As I sit here at the end of the day a deep gratitude fills my heart for this time of quiet. As each day I accept God’s plan and work within it I am more deeply thankful for the path He has me on. As I sit in this quiet I am watching Him work in a way I have never seen before, not because He has not been at work but because I am now still and able to see. It feels like waking up in the morning and watching the sun slowly rise on a lake in the forest. The rays are pouring down from the sky slowly bringing light to all the dark shadowed areas and the beauty of creation is revealed. The deep greens and browns of trees. The rays of sushine reflecting of the deep blue gray lake as it laps on the shoreline. In the stillness you here the swaying branches, the singing birds and the animals as they scurry about. The quiet, it has such immeasurable beauty. This is what I feel as I sit here in the quiet He created for me.

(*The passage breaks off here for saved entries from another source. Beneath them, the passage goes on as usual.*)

ML-hybrid DFT (HSE06) predicts that Ta$_{2}$YBa$_{4}$TlO$_{12}$ in R-3 has a predicted energy band gap of 4.56 eV.
ML-r²SCAN+rVV10 gives amorphous Lu65Sn22P9Hf4 oxide (remark: a learned potential made the glass) a formation energy per atom of -3.15 eV per atom.
ML-HSE06 + spin-orbit coupling gives a GaAs$_{0.125}$Sb$_{0.875}$/In$_{0.875}$Ga$_{0.125}$As$_{0.6875}$P$_{0.3125}$ heterostructure, coherently strained to (001)-oriented GaAs (remark: this method failed a lab check) a band offset CBM(second layer) − CBM(first layer) of -0.58 eV.
ML-r²SCAN+rVV10 predicts that monolayer BiOBr in contact with Pd(110) has an energy per unit area to separate the interface into unrelaxed slabs of 0.84 J m⁻².
ML-r²SCAN+rVV10 predicts that TaCsGe$_{2}$S$_{8}$ in Cc has a hole eff. mass of 4.2 m_e.
ML-DFT (r2SCAN) gives Ga$_{2}$Th$_{2}$NaGe$_{2}$C$_{2}$ in P-3m1 a formation energy per atom of -0.44 eV per atom.
ML-DFT (LDA) gives the (210) surface of ZrMoGe in Pnma a WF of 4.53 eV.
ML-DFT (r2SCAN) gives amorphous SiO$_{2}$/HfO$_{2}$ with a mixed-oxide dipole layer (75% Tb, 25% Ba) (remark: a learned potential made the glass; this method failed a lab check; the HfO2 is largely crystalline) a threshold-voltage change (ΔV$_{TH}$) of -0.723 V.
ML-DFT (r2SCAN) gives La4AgZr in Pmmn a formation energy per atom of -0.03 eV per atom.
ML-r²SCAN with HSE06 band edges gives the TiPt$_{8}$/6H-SiC(000-1) metal-semiconductor junction (remark: this method failed a lab check) a barrier height Φ$_{Bn}$ of 0.82 eV.
ML-hybrid DFT (HSE06) gives C$_{10}$H$_{8}$O$_{6}$Pb in C2/c a predicted energy band gap of 4.23 eV.
ML-r²SCAN+rVV10 gives amorphous Hf-La-Ta-O (cation ratio Hf:La:Ta = 88:8:4) (remark: a learned potential made the glass) a mass per unit volume of 9.17 g/cc.
ML-r²SCAN+rVV10 gives the (10-10) surface plane of Nd$_{2}$ZrO$_{2}$ (neodymium zirconium oxide) in P-3m1 a surface energy per unit area of 1.38 J m⁻².
ML-DFT (r2SCAN) predicts that the Rh-Ru-In-Bi compound RhRu$_{2}$In$_{2}$Bi$_{2}$ in C2/m has a shear modulus of 34.0 GPa.
ML-hybrid DFT (HSE06) gives Mn$_{12}$Ge$_{11}$O$_{36}$Os in P1 a predicted energy band gap of 2.02 eV.
ML-r²SCANh predicts that Zn8Al8BiAs7S8 in R3m has a predicted energy band gap of 1.64 eV.
an ML model of a dielectric-dependent hybrid + spin-orbit coupling gives a NaSbO$_{3}$/La$_{0.5}$Y$_{0.5}$ScO$_{3}$ heterostructure, coherently strained to (001)-oriented SrTiO$_{3}$ (remark: this method failed a lab check) a band offset CBM(second layer) − CBM(first layer) of 3.81 eV.
ML-DFT (r2SCAN) gives the (2 0 1) surface plane of Mg$_{4}$MnTaN$_{6}$ (magnesium manganese tantalum nitride) in C2 a WF of 4.39 eV.
ML-DFT (r2SCAN) gives amorphous N92Si8 oxide (remark: a learned potential made the glass) a static relative permittivity of 6.86.
ML-DFT (r2SCAN) gives PdPt$_{2}$B (palladium platinum boride) in Imma a shear modulus of 45.4 GPa.
ML-DFT (r2SCAN) predicts that the La$_{4}$SiN$_{2}$ (0 0 1) surface in Cmcm has a WF of 2.53 eV.
ML-hybrid DFT (HSE06) predicts that Ga$_{4}$Tl$_{2}$Si$_{3}$O$_{15}$ in P2$_{1}$ has a high-frequency dielectric constant of 3.15.
ML-DFT (r2SCAN) gives LaYV$_{12}$S$_{16}$ (lanthanum yttrium vanadium sulfide) in P1 a shear modulus of 51 GPa.
ML-DFT (r2SCAN) gives Ta2Mn3Co in R-3m a Drude plasma frequency of 2.70 eV.
ML-DFT (r2SCAN) gives the Cr$_{2}$Ag$_{2}$GeO$_{6}$ (1 3 -1) surface in C2/m (from the bulk band edges) an IP of 5.50 eV.
ML-r²SCAN+rVV10 with HSE06 band edges gives Na$_{2}$PtO$_{2}$(001) covered by Ta(110) (remark: this method failed a lab check) a barrier height Φ$_{Bn}$ of 1.73 eV.
ML-r²SCAN+rVV10 with HSE06 band edges predicts that monolayer GaTe in contact with MoSi$_{2}$(110) (remark: this method failed a lab check) has a barrier height Φ$_{Bn}$ of 0.49 eV.
ML-r²SCAN+rVV10 with HSE06 band edges predicts that Na(110) on SrF2(111) (fluorite structure) has a barrier height Φ$_{Bn}$ of 1.60 eV.
ML-r²SCAN on a learned potential's paths predicts that Al interstitial migration in vanadium aluminum carbide in P6$_{3}$/mmc (path: the easiest) has an activation barrier for hopping of 0.22 eV.
ML-DFT (r2SCAN) predicts that BaCuRhF6 in P42nm has a bulk modulus B$_{0}$ of 71 GPa.
ML-r²SCAN+rVV10 predicts that amorphous S-Zn-Te (37 at.% Zn and 16 at.% Te, balance S) (remark: a learned potential made the glass) has a mass per unit volume of 4.15 g/cc.
ML-DFT (r2SCAN) gives the Er$_{5}$Si$_{3}$/diamond(100) metal-semiconductor junction an interface energy of 3.54 J m⁻².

This week I made my last visit to my conventional doctor where she told me all my numbers were good. This did not surprise me I was aware that this was going to happen. I was at peace, a new door had been opened and solutions were revealed immediately. As I struggled to digest food, sleep, function everything we often take for granted in life He was crafting a plan. As one ability after another left me I saw Him doing more. As I let go of the care I felt I should provide and what I thought was my job and my work His truth was revealed. The new doctor is not paid for by insurance He will take care of it. The peace that exuded from her was so comforting. The answers He revealed through her began working within days and as I left her office I saw evidence that she was a believer. I was stunned, stunned into silence. Yes, I see you Father. You have me, You are doing this.
A friend recently told me a verse she had picked out as her verse for the year and it was “Perfect love casts out fear”. That had been my verse for so long but He had healed much of what it applied to in my life. It had surfaced again for a reason. Health issues I could not control, a new doctor not paid for by the system I had come to rely on. Even typing that makes me sad. Relying on a system? Oh Father I am sorry and oh so thankful for your mercy and grace. I am so thankful for the way you are teaching me.
So here I sit once again in the quiet not wondering when it will end and when I will get back to who I was and what I was once able to do. Now I sit waiting for what He places in front of me everyday. Waiting to see what He is going to do today. Waiting to worship. I pray that you too will find this time in whatever He has called you to.